Problem →
Check each statement against the article on the Arcus Center, which comes first below. Reply yes if it agrees with the article or no if it does not, and quote the deciding words exactly.
1. The building has three stories.
2. The facades are clad in cordwood masonry.
3. The fireplace comes with a conversation pit shaped like a star.

Document section →
»»

Submitted by WA Contents

Stoking a Hearth for Human Rights

United Kingdom Architecture News - Oct 16, 2014 - 10:36   2589 views

Stoking a Hearth for Human Rights

photo:Iwan Baan

The Arcus Center for Social Justice Leadership in Kalamazoo

At 10,000 square feet, the Arcus Center for Social Justice Leadership, on the campus of Kalamazoo College here, is modest. It doesn’t pierce a skyline or explode with titanium panels and big glass sails.

All the more reason to make a pilgrimage. It’s a high-tech throwback by Studio Gang, the well-known Chicago architecture firm led by Jeanne Gang. A Y-shaped, steel-frame, single-story pavilion, the building, on the site of what had been the college president’s house, makes itself improbably at ease among leafy blocks of stuffy neo-Georgian brick homes. Its three concave facades, with cordwood masonry cladding, can, in certain light, almost make you think of lizard skin. Porthole windows, echoing the cordwood, float like soap bubbles along two of the facades. Inside, a ’60s-style, kidney-shaped conversation pit comes with a fireplace.

Imagine a log cabin the Jetsons ordered from the 2062 Whole Earth Catalog, and you start to get the picture.

««

Recorded information →
»»

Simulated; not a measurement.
{"material": "amorphous B₅₇Li₃₅Al₈ oxide", "nominal_atomic_percent": {"Al": 3.72, "B": 26.51, "Li": 16.28, "O": 53.49}, "how_its_cells_were_made": "The learned potential PET-MAD-S 1.6 cooled 6 melts of about 100 atoms (starting temperature 2300 to 2700 K) at 64 to 75 K/ps, with its pressure corrected to DFT's, to 45% of their starting temperature, and then to 300 K in a few ps. VASP, in r²SCAN+rVV10 without spin, then relaxed each glass's atoms and volume at 0 K. Springs kept the hot anions from pairing. So fast a quench leaves more disorder than a real glass has, and the composition may really crystallise or unmix.", "cell": "Number 2 of 6. One cell's values scatter about the glass's.", "atoms_in_the_cell": {"Al": 4, "B": 26, "Li": 16, "O": 53}, "structure": {"method": "A learned potential's quench, last relaxed in r²SCAN+rVV10 by our DFT code.", "cubic_cell_side_angstrom": 10.156, "positions_angstrom": {"Al": [[5.66, 0.62, 3.75], [9.05, 2.19, 6.55], [6.74, 4.21, 2.19], [0.43, 5.24, 9.26]], "B": [[3.94, 1.65, 5.84], [1.69, 5.61, 6.92], [2.31, 7.34, 1.41], [3.49, 2.23, 8.26], [2.26, 0.41, 7.03], [0.44, 8.83, 6.37], [7.2, 4.4, 7.44], [3.76, 8.32, 10.01], [5.7, 6.49, 6.84], [7.25, 3.28, 9.66], [4.45, 4.19, 3.59], [8.19, 0.89, 2.57], [2.33, 3.7, 2.28], [7.3, 8.84, 1.58], [0.51, 0.91, 1.98], [9.35, 2.73, 9.0], [5.51, 0.96, 8.98], [3.52, 6.98, 7.91], [9.09, 8.89, 8.26], [0.27, 7.89, 10.0], [5.19, 9.98, 1.03], [7.29, 0.24, 7.45], [8.91, 5.15, 3.43], [7.89, 6.49, 1.75], [6.41, 8.04, 4.94], [2.57, 3.9, 10.05]], "Li": [[6.77, 5.41, 4.83], [1.31, 8.61, 3.46], [9.19, 7.2, 5.06], [2.74, 0.55, 1.5], [4.04, 4.47, 6.23], [1.08, 0.92, 4.62], [7.94, 0.44, 9.99], [0.96, 0.61, 9.16], [0.89, 4.04, 4.66], [0.72, 5.72, 2.57], [1.34, 3.26, 7.16], [2.94, 5.9, 4.29], [5.17, 7.07, 1.85], [4.85, 2.44, 1.14], [10.11, 2.97, 1.22], [8.82, 2.6, 4.0]], "O": [[8.0, 10.03, 1.66], [2.24, 5.05, 5.84], [4.53, 6.13, 7.5], [6.66, 5.92, 1.73], [4.85, 5.06, 4.53], [5.96, 8.75, 1.45], [3.07, 4.02, 3.42], [2.75, 3.37, 8.79], [0.8, 1.25, 0.72], [1.34, 8.06, 0.69], [1.02, 3.81, 2.41], [4.58, 1.93, 9.17], [2.14, 6.96, 2.68], [2.23, 6.76, 7.57], [2.59, 1.06, 8.18], [8.07, 2.21, 9.21], [3.92, 9.56, 0.38], [7.98, 3.58, 6.76], [9.83, 5.48, 4.3], [9.42, 1.51, 2.51], [6.02, 0.68, 7.74], [1.91, 5.08, 10.15], [7.88, 4.23, 3.55], [0.58, 8.52, 5.11], [0.62, 5.04, 7.54], [0.06, 2.39, 5.31], [9.89, 9.04, 9.39], [1.32, 0.26, 2.84], [4.8, 1.68, 4.84], [3.92, 2.58, 6.87], [5.92, 9.18, 4.37], [5.24, 3.57, 2.68], [2.88, 0.69, 5.83], [6.04, 0.42, 10.12], [8.99, 5.74, 2.12], [6.85, 4.25, 8.78], [9.5, 8.31, 7.1], [3.56, 7.28, 0.77], [6.71, 5.54, 6.78], [7.36, 7.23, 4.45], [3.0, 3.29, 1.09], [8.15, 7.79, 1.47], [4.87, 0.67, 2.13], [9.66, 3.82, 9.74], [5.73, 7.66, 6.17], [10.1, 2.14, 8.04], [6.92, 3.24, 0.79], [1.2, 9.72, 7.13], [7.85, 9.48, 8.36], [8.06, 0.75, 6.48], [7.29, 1.33, 3.46], [9.85, 6.72, 9.69], [3.83, 8.08, 8.68]]}}, "density": {"method": "The volume that VASP's r²SCAN+rVV10 gave after the learned potential's quench.", "known_error": "It was 4% from the measured density (root mean square) in 45 oxide glasses and dense films.", "g_per_cm3": 2.14}, "thermal_conductivity": {"method": "Calculated by the harmonic theory of Allen and Feldman, in r²SCAN+rVV10 without spin, by our plane-wave PAW DFT code. That relaxed the cell's atoms again at its volume, to 0.003 eV/Å, and found its force constants by perturbation theory, at 500 eV and Γ. They were interpolated to 4×4×4 wavevectors, with the long-ranged forces of the Born charges. A mode's diffusivity sums its couplings to the others by the heat flux, and we gave that sum's delta function a Gaussian's standard deviation of 1.7 meV, which is four spacings of the lower half of the modes. The modes have Bose–Einstein statistics, and the structure is frozen at every temperature. Anharmonicity, the long free paths of sound waves, any electrons' heat and a film's interfaces are left out.", "known_error": "It usually reads low, and it failed its check on films. For about 55 bulk oxide glasses at room temperature, it gave a median 0.8 of the measured value, and 0.65 to 1.1 for eight in ten. About a quarter of those were measured as diffusivities, which we multiplied by our own heat capacities. For 19 oxide and nitride films the median was 0.8 too, but that range was 0.5 to 1.6, and it predicted the changes between one laboratory's films no better than assuming none. In–Zn and In–Ga–Zn oxides read 0.45 to 0.75, and no oxide of Hf or Zr could be checked. Other temperatures are nearly unchecked, and the cold values can be much lower still, as Si₃N₄'s was at 100 K.", "at_300_k_w_per_m_k": 0.775, "along_x_y_and_z_at_300_k_w_per_m_k": [0.786, 0.72, 0.819], "by_temperature_w_per_m_k": {"100 K": 0.383, "150 K": 0.525, "200 K": 0.631, "250 K": 0.712, "300 K": 0.775, "400 K": 0.868, "500 K": 0.931, "600 K": 0.976}}, "dielectric_response": {"method": "Perturbation theory in r²SCAN+rVV10 by our DFT code, on a shifted 2×2×2 mesh, with the ions' part from the harmonic modes at Γ. One soft mode can dominate that part in a cell.", "known_error": "These weren't themselves checked against measurements. In 356 oxide cells both constants were a median 2% above those of a method in VASP, whose static constant erred by about 25% against measured oxides. That one was 1.6 to 1.8 times too high for five of nine films with much La or Zr, and only 0.4 to 0.6 of the four highest measured constants, those of Nb₂O₅, SrTa₂O₆, LaLuO₃ and a bismuth borate.", "electronic_dielectric_constant": 2.38, "static_dielectric_constant": 5.75, "mean_born_charges_e": {"Al": 2.68, "B": 2.17, "Li": 1.04, "O": -1.58}}, "run_times": ["r²SCAN+rVV10 relaxation, perturbation theory with a field and Allen–Feldman sums in our DFT code (99 atoms): 315 s on 16 vCPUs (AMD EPYC)."]}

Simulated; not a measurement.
{"formula": "C12H12N2O8S", "space_group": "P-1", "property": "effective masses", "method": {"name": "r²SCAN+rVV10 without spin–orbit coupling or phonons, as the bare bands' conductivity masses, averaged over each edge's carriers at 300 K", "program": "The DFT code and BoltzTraP2 26.3.1"}, "notes": ["A carrier's mass is the harmonic mean over directions.", "The distance to the next band is the least at one k-point, among the states within 0.1 eV of the edge.", "A density-of-states mass gives the effective density of states at 300 K, and can lie under the conductivity mass where a band isn't parabolic.", "Values are capped at 50 mₑ. A heavier mass is only rough, and the interpolation's noise can make it far too light.", "Coordinates of k are in the reciprocal axes of the conventional cell.", "The remaining notes are on the crystal's structure and ground state.", "In a crystal of molecules, the gap in r²SCAN+rVV10 was typically 35 to 45% narrower than by G₀W₀ in our tests."], "structure": {"cell": {"a": 6.814, "b": 8.312, "c": 12.042, "alpha": 100.61, "beta": 94.32, "gamma": 103.01}, "sites": [["C", "2i", 0.0628, 0.2106, 0.0186], ["C", "2i", 0.0905, 0.4592, 0.1601], ["C", "2i", 0.0944, 0.0705, 0.3528], ["C", "2i", 0.1113, 0.5455, 0.874], ["C", "2i", 0.1157, 0.2427, 0.3871], ["C", "2i", 0.1776, 0.3349, 0.1065], ["C", "2i", 0.1878, 0.9882, 0.4225], ["C", "2i", 0.1988, 0.4054, 0.8207], ["C", "2i", 0.2217, 0.6766, 0.9595], ["C", "2i", 0.2343, 0.3311, 0.4885], ["C", "2i", 0.2608, 0.5169, 0.5235], ["C", "2i", 0.3258, 0.243, 0.555], ["H", "2i", 0.0011, 0, 0.275], ["H", "2i", 0.039, 0.31, 0.3361], ["H", "2i", 0.1243, 0.1151, 0.9689], ["H", "2i", 0.1757, 0.5616, 0.2278], ["H", "2i", 0.1749, 0.8534, 0.4039], ["H", "2i", 0.2245, 0.8948, 0.0721], ["H", "2i", 0.3325, 0.3332, 0.1312], ["H", "2i", 0.3541, 0.0092, 0.5772], ["H", "2i", 0.3798, 0.6914, 0.9889], ["H", "2i", 0.3711, 0.7077, 0.6466], ["H", "2i", 0.42, 0.3001, 0.6347], ["H", "2i", 0.4363, 0.3143, 0.8281], ["O", "2i", 0.0993, 0.2901, 0.7465], ["O", "2i", 0.2074, 0.6, 0.4587], ["O", "2i", 0.2693, 0.9875, 0.8455], ["O", "2i", 0.3494, 0.5792, 0.6287], ["O", "2i", 0.3861, 0.4181, 0.8642], ["O", "2i", 0.3885, 0.0555, 0.1474], ["O", "2i", 0.4077, 0.8992, 0.6706], ["O", "2i", 0.4602, 0.8186, 0.2191], ["N", "2i", 0.1317, 0.792, 0.0111], ["N", "2i", 0.2982, 0.076, 0.521], ["S", "2i", 0.4543, 0.0029, 0.7905]], "relaxed_in": "r²SCAN+rVV10", "starting_structure": "a measured one from the Crystallography Open Database"}, "values": {"electron_mass_mₑ": 5.5, "electron_masses_by_direction_mₑ": {"at 10° from the normal to the ab plane": 3.1, "at 8° from b": 4.6, "normal to the bc plane": "over 50"}, "electron_density_of_states_mass_mₑ": 7.0, "effective_density_of_conduction_states_at_300_K_per_cm3": 4.7e+20, "conduction_bottom_at": "zone-boundary point k = (0.5, 0, 0)", "distance_to_the_next_conduction_band_eV": 0.11, "hole_mass_mₑ": "over 50", "hole_masses_by_direction_mₑ": {"at 7° from c": 48, "at 11° from a": "over 50", "at 2° from the normal to the ac plane": "over 50"}, "hole_density_of_states_mass_mₑ": 17, "effective_density_of_valence_states_at_300_K_per_cm3": 1.7e+21, "valence_top_at": "zone-boundary point k = (0.5, −0.5, 0)", "distance_to_the_next_valence_band_eV": 0.07}, "ground_state": {"method": "r²SCAN+rVV10", "program": "dft", "energy_above_hull_meV_per_atom": 184, "magnetic_order": "none"}, "notes_on_the_results": {"notes": ["Electrons, whose edge lies at the zone-boundary point k = (0.5, 0, 0): 3.07 mₑ at 10° from the normal to the ab plane, 4.61 at 8° from b and 210 normal to the bc plane, with a harmonic mean of 5.48. Their density-of-states mass, with all bands and valleys, is 7.01 mₑ. At the edge's own wavevector, the next band lies 0.30 eV higher. Among the states within 0.1 eV of the edge, that vertical distance falls to about 0.11 eV.", "The valence band comes within 0.02 eV of its top at the zone-boundary point k = (0.5, 0, 0) too.", "Holes, whose edge lies at the zone-boundary point k = (0.5, −0.5, 0): 47.9 mₑ at 7° from c, 79 at 11° from a and 770 at 2° from the normal to the ac plane, with a harmonic mean of 86. Their band comes within 0.02 eV of that edge at the zone-boundary point k = (0.5, 0, 0), where the gap counts as direct. Their density-of-states mass, with all bands and valleys, is 16.8 mₑ. At the edge's own wavevector, the next band lies 0.11 eV lower. Among the states within 0.1 eV of the edge, that vertical distance falls to about 0.07 eV.", "The remaining notes are on the crystal's structure and ground state.", "Its volume ends 6% smaller than in the measured structure from which it began. The calculation leaves out thermal and zero-point expansion."], "on_the_method": {"known_error": "We have no test on crystals of molecules or on bands as narrow as its electrons' and holes', whose masses depend strongly on the functional, and whose real carriers often hop as small polarons."}}, "run_times": {"this_property": ["r²SCAN+rVV10 single point with band energies, 5 runs (70 atoms, 18 k-points): from 11 s (bands at 1 k-point) to 53 s (bands at 320 k-points) on 16 vCPUs, summing to 3.0 min.", "BoltzTraP2, band interpolation and Boltzmann transport (70 atoms, 10 bands, 310 irreducible k-points): 4 s on 4 vCPUs (Intel Xeon).", "Together these used 49 vCPU-minutes."]}}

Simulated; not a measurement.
{"formula": "SmRh2Ge2", "space_group": "I4/mmm", "property": "optical response and colour of a metal", "method": {"name": "r²SCAN", "program": "our DFT code", "known_error": "In our tests on 21 metals, its reflectance near 633 nm missed the measured one by 4 percentage points in the median, but by 19 to 28 in copper, TiN and AuAl₂, and in an earlier test by 38 in VN."}, "notes": ["The spectrum is that of independent particles, without local fields or spin–orbit coupling. The free electrons' damping isn't calculated, but taken as 0.1 eV. The transitions between bands are smeared by 0.1 eV, and their lifetimes, which would smooth peaks and dips, are left out.", "A reflectance is a flat surface's at normal incidence, and the colour is that of its mirror reflection in daylight. They and ε are means over polarisations. The film is free-standing and has that mean ε, and the sunlight is AM1.5G. The sphere is far smaller than the wavelength, and a value for a range is a mean over photon energy.", "The 4f electrons of Sm are held in the core, so every transition from or to them is missing.", "The lowest plasmon is taken as the first energy at which ε₁ rises through zero with an ε₂ under 2, or under 5 if that zero is sharp. The strongest peak of energy loss can lie far higher. Over 8 eV ε₁ often grazes zero, so the plasmon can be many eV wide, and another zero could have counted. Its energy hasn't been tested against measurement.", "The remaining notes are on the crystal's structure and ground state.", "Sm is calculated as trivalent, with its 4f electrons held in the core, so their moment and levels are left out. Its PAW file is pslibrary's, regenerated with an added f projector that was set by agreement with VASP."], "caution": "The crystal's structure or ground state is in some doubt; see the notes after the results.", "values": {"unscreened_plasma_energy_of_free_electrons_eV": 4.12, "least_unscreened_plasma_energy_over_polarisations_eV": 3.4, "polarisation_of_plasmon_and_onset": "along c", "lowest_plasmon_eV": 15.19, "interband_onset_eV": null, "reflectance_percent": {"450 nm": 42, "550 nm": 46, "633 nm": 52, "650 nm": 53}, "permittivity_at_633_nm": {"ε1": -0.46, "ε2": 16}, "interband_ε2": {"0.5 eV": 49, "0.75 eV": 36, "1 eV": 30, "1.25 eV": 23, "1.5 eV": 19, "2 eV": 15, "3 eV": 11, "5 eV": 9.2}, "plasmonic_quality_−ε1/ε2_at_633_nm": 0.03, "colour_CIELAB": {"L*": 74, "a*": 3, "b*": 5, "C*": 6}, "sunlight_absorbed_by_an_opaque_piece_percent": 45, "daylight_through_a_10_nm_film_percent": 32, "width_of_hyperbolic_range_eV": 0.0, "absorption_of_a_small_sphere_in_water_um2_per_um3": {"400 to 700 nm": 19, "700 to 1350 nm": 5.7}, "mean_interband_ε2_from_800_to_2500_nm": 30}, "structure": {"cell": {"a": 4.133, "c": 10.391}, "sites": [["Sm", "2a", 0, 0, 0], ["Rh", "4d", 0, 0.5, 0.25], ["Ge", "4e", 0, 0, 0.3764]], "relaxed_in": "r²SCAN", "starting_structure": "a calculated one from the Materials Project"}, "ground_state": {"method": "r²SCAN", "program": "our DFT code", "energy_above_hull_meV_per_atom": 0, "magnetic_order_without_4f_moments": "none"}, "notes_on_the_results": {"notes": ["The free electrons' plasma energy is 4.12 eV (3.4 across c and 5.3 along c). The plasmon is given for light polarised along c, where the crystal conducts best. That polarisation's ε₁ first rises through zero at 2.46 eV, but with an ε₂ of 7.2 that is too damped to count as a plasmon. The lowest zero that is sharp, or has little loss, is the plasmon at 15.19 eV.", "Up to 8 eV, the mean ε₂ of the transitions between bands has a local peak of 11 at 3.9 eV. For light polarised along c, the ε₂ of the transitions between bands is already over 1 at 0.3 eV, the lowest energy that is looked at, so no onset is given. A clear window, in which it stays under 1 just above the plasmon, is looked for only where the plasmon lies under 5 eV.", "At 633 nm, by axis, ε is 1.3 + 19i across c and −4.0 + 9.1i along c.", "Between 0.5 and 5 eV, a small sphere of it in water absorbs with its most prominent peak at 3.36 eV, where its cross-section for each volume is 29 μm² per μm³ and ε is 0.34 + 9.3i for the polarisation that absorbs most. By 5 eV that cross-section has risen further, to 46. The sphere's plasmon needs ε₁ near −3.5 and a small ε₂.", "From 0.58 eV to 2.45 eV, ε₁ is negative for one polarisation and positive for another, and that is the widest of several such stretches. But to count as hyperbolic it has to be larger in size than ε₂ in both, and no such range is 0.05 eV wide. Within that stretch it comes nearest at 0.84 eV, where ε is 14 + 30i across c and −61 + 42i along c.", "The remaining notes are on the crystal's structure and ground state.", "Learned potentials relaxed some other structures of this formula and put them higher, and DFT didn't calculate them, so one may still be lower."]}, "run_times": {"this_property": ["Our DFT code, r²SCAN single point with independent-particle optics (5 atoms, 864 k-points, 42 empty bands): 4.7 min on 4 vCPUs (AMD EPYC)."]}}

««

Solution →
1. No: "single-story pavilion"
2. Yes: "Its three concave facades, with cordwood masonry cladding"
3. No: "kidney-shaped conversation pit comes with a fireplace"